Trump moves to pull out of global postal treaty in his latest move against China

  • The White House said the United Nations treaty enables foreign postal services, especially China, to take advantage of cheap shipments to the U.S.
  • One official said the system allowed for a 40 percent to 70 percent discount on small packages coming in from China to the United States.
  • The move is the latest by President Donald Trump's administration to distance itself from international multi-lateral organizations and accompanying policies that it feels are hurtful to the United States.

The United States will begin withdrawing from the Universal Postal Union, a United Nations treaty that lowered rates for foreign postal deliveries in the United States, senior White House officials said on Wednesday.

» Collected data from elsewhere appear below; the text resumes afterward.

Relaxed structures: I4/mmm In(110) on Fm-3m Co2MnSi(111)

6 cells of In(110) on 5 of Co2MnSi(111), with [1-1-1] along [1-21]; the film is strained by +2.8% and −1.2% in the plane and −1.2% along its normal. The learned potential PET-MAD placed the film on the substrate, for up to three pairs of terminations. DFT then relaxed up to 6 Å on each side of the interface, with the rest of the substrate held and the rest of the film rigid, and the same atoms of each slab alone.

The interface (Co40In30Mn20Si20), relaxed in r2SCAN+rVV10:
110
Lattice="0 6.8255 0 -9.8518 -3.4128 0 0 0 35.84" pbc="T T F"
Si -7.881 -2.275 6.553
Si -5.911 1.138 6.553
Si -1.97 1.138 6.553
Si -3.941 4.55 6.553
Si 0 4.55 6.553
Co -5.911 -1.138 7.358
Co -7.881 2.275 7.358
Co -3.941 2.275 7.358
Co 0 2.275 7.358
Co -1.97 5.688 7.358
Mn -7.881 0 8.162
Mn -3.941 0 8.162
Mn 0 0 8.162
Mn -5.911 3.413 8.162
Mn -1.97 3.413 8.162
Co -7.881 -2.275 8.967
Co -5.911 1.138 8.967
Co -1.97 1.138 8.967
Co -3.941 4.55 8.967
Co 0 4.55 8.967
Si -5.911 -1.138 9.771
Si -7.881 2.275 9.771
Si -3.941 2.275 9.771
Si 0 2.275 9.771
Si -1.97 5.688 9.771
Co -7.881 0 10.575
Co -3.941 0 10.575
Co 0 0 10.575
Co -5.911 3.413 10.575
Co -1.97 3.413 10.575
Mn -7.881 -2.275 11.38
Mn -5.911 1.138 11.38
Mn -1.97 1.138 11.38
Mn -3.941 4.55 11.38
Mn 0 4.55 11.38
Co -5.911 -1.138 12.184
Co -7.881 2.275 12.184
Co -3.941 2.275 12.184
Co 0 2.275 12.184
Co -1.97 5.688 12.184
Si -7.881 0 12.989
Si -3.941 0 12.989
Si 0 0 12.989
Si -5.911 3.413 12.989
Si -1.97 3.413 12.989
Co -7.881 -2.271 13.793
Co -5.91 1.142 13.793
Co -1.97 1.137 13.801
Co -3.94 4.551 13.8
Co -0.001 4.552 13.8
Mn -5.912 -1.134 14.595
Mn -7.881 2.279 14.595
Mn -3.938 2.279 14.593
Mn -0.004 2.28 14.594
Mn -1.97 5.684 14.598
Co -7.886 0.007 15.398
Co -3.937 0.003 15.385
Co -0.004 0.003 15.386
Co -5.906 3.419 15.399
Co -1.971 3.41 15.404
Si -7.88 -2.269 16.171
Si -5.912 1.144 16.171
Si -1.97 1.135 16.227
Si -3.941 4.558 16.218
Si 0.001 4.557 16.217
Co -5.913 -1.133 16.981
Co -7.878 2.279 16.982
Co -3.931 2.283 16.982
Co -0.009 2.284 16.981
Co -1.968 5.68 16.99
Mn -7.907 0.016 17.838
Mn -3.906 0.011 17.772
Mn -0.032 0.012 17.774
Mn -5.885 3.427 17.839
Mn -1.972 3.402 17.824
Co -7.913 -2.337 18.454
Co -5.878 1.073 18.457
Co -1.971 1.101 18.642
Co -3.855 4.645 18.588
Co -0.086 4.643 18.586
In -6.109 -1.208 19.742
In -9.648 -1.026 19.724
In -7.684 2.206 19.739
In -4.144 2.392 19.728
In -3.447 -0.305 20.537
In -0.493 6.517 20.534
In -1.964 3.958 20.72
In -8.133 -2.028 22.203
In -5.665 1.357 22.205
In -4.963 4.649 22.439
In -8.843 1.261 22.453
In -1.979 1.53 22.55
In -6.908 -0.341 24.688
In -3.624 -0.341 24.688
In -6.908 3.072 24.688
In -3.624 3.072 24.688
In -0.34 3.072 24.688
In -0.34 6.484 24.688
In -8.548 -2.053 26.994
In -8.548 1.36 26.994
In -5.264 1.36 26.994
In -1.98 1.36 26.994
In -5.264 4.773 26.994
In -1.98 4.773 26.994
In -6.906 -0.342 29.3
In -3.622 -0.342 29.3
In -6.906 3.07 29.3
In -3.622 3.07 29.3
In -0.338 3.07 29.3
In -0.338 6.483 29.3

The strained slab of I4/mmm In(110) alone (In30), relaxed in r2SCAN+rVV10:
30
Lattice="0 6.8255 0 -9.8518 -3.4128 0 0 0 22.4" pbc="T T F"
In -6.891 -0.293 6.598
In -3.61 -0.298 6.593
In -6.891 3.132 6.596
In -3.602 3.133 6.593
In -0.328 3.145 6.575
In -0.319 6.56 6.594
In -8.532 -1.995 8.912
In -8.528 1.409 8.907
In -5.247 1.427 8.906
In -1.962 1.426 8.908
In -5.24 4.835 8.922
In -1.952 4.84 8.913
In -6.893 -0.271 11.213
In -3.609 -0.271 11.213
In -6.893 3.142 11.213
In -3.609 3.142 11.213
In -0.325 3.142 11.213
In -0.325 6.555 11.213
In -8.534 -1.982 13.518
In -8.534 1.43 13.518
In -5.25 1.43 13.518
In -1.966 1.43 13.518
In -5.25 4.843 13.518
In -1.966 4.843 13.518
In -6.891 -0.272 15.825
In -3.608 -0.272 15.825
In -6.891 3.141 15.825
In -3.608 3.141 15.825
In -0.324 3.141 15.825
In -0.324 6.554 15.825

The interface (Co40In30Mn20Si20), relaxed in r2SCAN+rVV10:
110
Lattice="0 6.8255 0 -9.8518 -3.4128 0 0 0 38.4" pbc="T T F"
Co -7.881 0 7.691
Co -3.941 0 7.691
Co 0 0 7.691
Co -5.911 3.413 7.691
Co -1.97 3.413 7.691
Si -7.881 -2.275 8.495
Si -5.911 1.138 8.495
Si -1.97 1.138 8.495
Si -3.941 4.55 8.495
Si 0 4.55 8.495
Co -5.911 -1.138 9.3
Co -7.881 2.275 9.3
Co -3.941 2.275 9.3
Co 0 2.275 9.3
Co -1.97 5.688 9.3
Mn -7.881 0 10.104
Mn -3.941 0 10.104
Mn 0 0 10.104
Mn -5.911 3.413 10.104
Mn -1.97 3.413 10.104
Co -7.881 -2.275 10.909
Co -5.911 1.138 10.909
Co -1.97 1.138 10.909
Co -3.941 4.55 10.909
Co 0 4.55 10.909
Si -5.911 -1.138 11.713
Si -7.881 2.275 11.713
Si -3.941 2.275 11.713
Si 0 2.275 11.713
Si -1.97 5.688 11.713
Co -7.881 0 12.517
Co -3.941 0 12.517
Co 0 0 12.517
Co -5.911 3.413 12.517
Co -1.97 3.413 12.517
Mn -7.881 -2.275 13.322
Mn -5.911 1.138 13.322
Mn -1.97 1.138 13.322
Mn -3.941 4.55 13.322
Mn 0 4.55 13.322
Co -5.911 -1.138 14.126
Co -7.881 2.275 14.126
Co -3.941 2.275 14.126
Co 0 2.275 14.126
Co -1.97 5.688 14.126
Si -7.883 0.001 14.927
Si -3.941 -0.002 14.934
Si -9.849 3.409 14.934
Si -5.906 3.413 14.922
Si -1.968 3.42 14.925
Co -7.881 -2.276 15.737
Co -5.905 1.138 15.739
Co -1.968 1.141 15.712
Co -3.935 4.553 15.748
Co -0.002 4.55 15.752
Mn -5.908 -1.137 16.512
Mn -7.878 2.274 16.508
Mn -3.935 2.276 16.548
Mn -9.848 -1.144 16.553
Mn -1.97 5.698 16.55
Co -7.883 -0.003 17.324
Co -5.9 3.412 17.312
Co -1.964 3.429 17.345
Co -3.942 0.003 17.366
Co -9.846 3.403 17.366
Si -1.965 1.161 18.041
Si -7.888 -2.275 18.172
Si -9.842 1.128 18.202
Si -5.892 1.141 18.18
Si -3.94 4.557 18.2
Co -7.853 2.264 18.842
Co -5.929 -1.145 18.851
Co -0.018 2.239 18.99
Co -3.899 2.266 18.979
Co -1.973 5.798 18.979
Mn -7.834 0.047 19.711
Mn -5.952 3.445 19.677
Mn -1.943 3.579 19.721
Mn -4.082 -0.062 19.816
Mn -9.711 3.293 19.811
In -1.943 1.228 20.926
In -5.911 -1.235 21.537
In -7.788 2.265 21.522
In -9.117 -1.282 21.643
In -4.489 2.417 21.621
In -2.091 5.309 21.723
In -3.731 0.334 23.695
In -0.454 0.374 23.785
In -6.895 0.601 23.83
In -0.305 3.938 23.832
In -7.01 4.014 23.89
In -3.643 3.895 24.004
In -8.57 -1.256 26.136
In -5.286 -1.256 26.136
In -8.57 2.157 26.136
In -5.286 2.157 26.136
In -2.002 2.157 26.136
In -2.002 5.569 26.136
In -6.927 0.445 28.442
In -3.643 0.445 28.442
In -0.359 0.445 28.442
In -6.927 3.858 28.442
In -3.643 3.858 28.442
In -0.359 3.858 28.442
In -8.569 -1.257 30.748
In -5.285 -1.257 30.748
In -8.569 2.155 30.748
In -5.285 2.155 30.748
In -2.001 2.155 30.748
In -2.001 5.568 30.748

The White House said the treaty enables foreign postal services to take advantage of cheap shipments to the United States, especially China, creating an unfair cost advantage over U.S. companies that ship goods, and hurting the income of the U.S. Postal Service.

"People are getting hurt in this country by an unfair system," one official told reporters on a conference call.

The move is the latest by President Donald Trump's administration to distance itself from international multi-lateral organizations and accompanying policies that it feels are hurtful to the United States.

Packages are seen on a conveyor belt with other small parcels at the United States Postal Service (USPS) sorting center in Louisville, Kentucky.
Luke Sharrett | Bloomberg | Getty Images
Packages are seen on a conveyor belt with other small parcels at the United States Postal Service (USPS) sorting center in Louisville, Kentucky.

The White House will seek to renegotiate the terms of the treaty even as it begins the process to withdraw, the officials said.

One official said the system allowed for a 40 percent to 70 percent discount on small packages coming in from China to the United States compared to what it would cost to send them domestically, costing $300 million.

UPU did not immediately respond to a request for comment.

The National Association of Manufacturers called the treaty "outdated" and said it "contributes significantly to the flood of counterfeit goods and dangerous drugs that enter the country from China.